The Andante introduction in the first movement begins with a shadowy and brooding theme played by the clarinets and strings – a halting and disheveled sort of march – the first two bars of which Tchaikovsky called a “Fate” motto. The motto itself, though at first gloomy, will be heard countless times throughout the Symphony and take on many different representations, from desperate to glorious. Fate here, however, for Tchaikovsky is not essentially tragic, it is simply unstoppable, or as Dostoyevsky put it, equal parts sorrow and joy. For sorrow’s part, the scene that Tchaikovsky paints in this introduction is a rather desolate one, and the story that would seem to unfold from it assuredly a tragic one. But when the Allegro begins, again with strings and clarinets, we hear a different kind of march. It’s quicker, more steady on its feet and with a little more spring in its step, and is, in fact, a clever derivation of the Fate motto. As this theme builds, the brass will begin to puncture its fabric with a clipped, more surprising version of the Fate motto. Tchaikovsky, through masterful compositional crafting, is giving us a taste of the philosophy of the Symphony as a whole – through light and dark, Fate persists in many guises. The second main theme is wonderfully lyrical and it too builds in tension. The path it takes is one of those great Tchaikovsky moments, when he manipulates a descending, tumbling fragment of the second theme and cascades it over several key changes. It emerges, groaning, out of the musical depths and rises into a fanfare of a resplendent version of the Fate motto. From the 21 year old who didn’t know one could change keys within a piece, a long road has been trod. The ending section builds colossally, almost violently, but then dies away quietly. If nothing else, the Russian Tchaikovsky was a master storyteller, and the first movement closes with the notion that there is much more to tell.
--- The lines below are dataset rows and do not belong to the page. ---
DFT results

r2SCAN+rVV10 predicts that tantalum nickel sulfide (Ta₂NiS₅) (Cmcm, No. 63) has a formation energy of -1.06 eV per atom.
DFT-r2SCAN predicts that the B20-type rhodium monogermanide(110) surface has a surface energy of 1.21 J/m².
DFT-r2SCAN gives the RuRh(101) surface (Pmma, No. 51) a surface energy of 2.89 J/m².
r2SCAN+U predicts that a neutral vacancy on the O sublattice in ZnNiW₂O₈ (P2/c, No. 13) has a change of the net moment by a vacancy of 2 μB.
r2SCANh gives Ag₈SnAs₇Se₁₆ (P1̄, No. 2) a calculated band gap of 0.00 eV.
DFT-r2SCAN predicts that γ-nickel(II) orthosilicate has a largest atomic moment of 1.65 μB, a magnetisation of 0.00 T and a lead of parallel spins over the best other order of -4 meV per magnetic atom. When Ni2SiO4 (Pnma) is measured, the ordered moment is 2.03 μB (for Ni, 2 K, neutron powder diffraction).
DFT-r2SCAN gives Ca₂BiGaO₆ (P2₁/c, No. 14) a formation energy of -2.21 eV per atom.
r2SCAN+U gives nickel tantalate (NiTa₂O₆) (P4₂/mnm, No. 136) a calculated least direct gap of 3.46 eV.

The second movement continues the tale somberly. Its opening chords are drenched in passion and longing, and then it opens up to perhaps Tchaikovsky’s most exquisite melody played by the French horn. How this theme can convey so much emotion is one of the great accomplishments in music – so full of yearning, speaking of a deeply felt vastness, so sorrowful and so joyful. The melancholic reverie is interrupted more than once by the Fate motto, giving the beautiful theme even more potency. The second theme picks up near the end in grandness, but the Fate motive blasts in again, smothering all in its wake, leaving the story of this movement to a few feeble breaths.

The third movement brings some release as Tchaikovsky, perhaps the greatest of all ballet composers, returns with a waltz of remarkable grace. It, too, is sabotaged by the opening Fate motive, almost cruelly in the last bars, which prepare us for the finale.

The last chapter of the Symphony begins by restating the Fate motto, but in a major key, and its mood, at least briefly, is more heroic. But the story is not complete, and through this bristling finale much will happen. It’s a battle, essentially, between the dark and the light, like so many great old Russian fairy tales, but how Tchaikovsky brings us through it! — with some of his most exciting orchestral moments, with enchanting and kaleidoscopic colors, and a tempo and pacing that keeps us at the edge of our seats. “And then what?” we want to ask. Tchaikovsky replies by giving us a “Wait and see!” with an incredibly exciting fanfare, nearing the point of a cataclysm … and then, the coda. This ending is a grand affair to be sure, but filled with spine-tingling moments and a rush to a last fanfare of the Fate motto that is at last, and gloriously, transformed into triumph.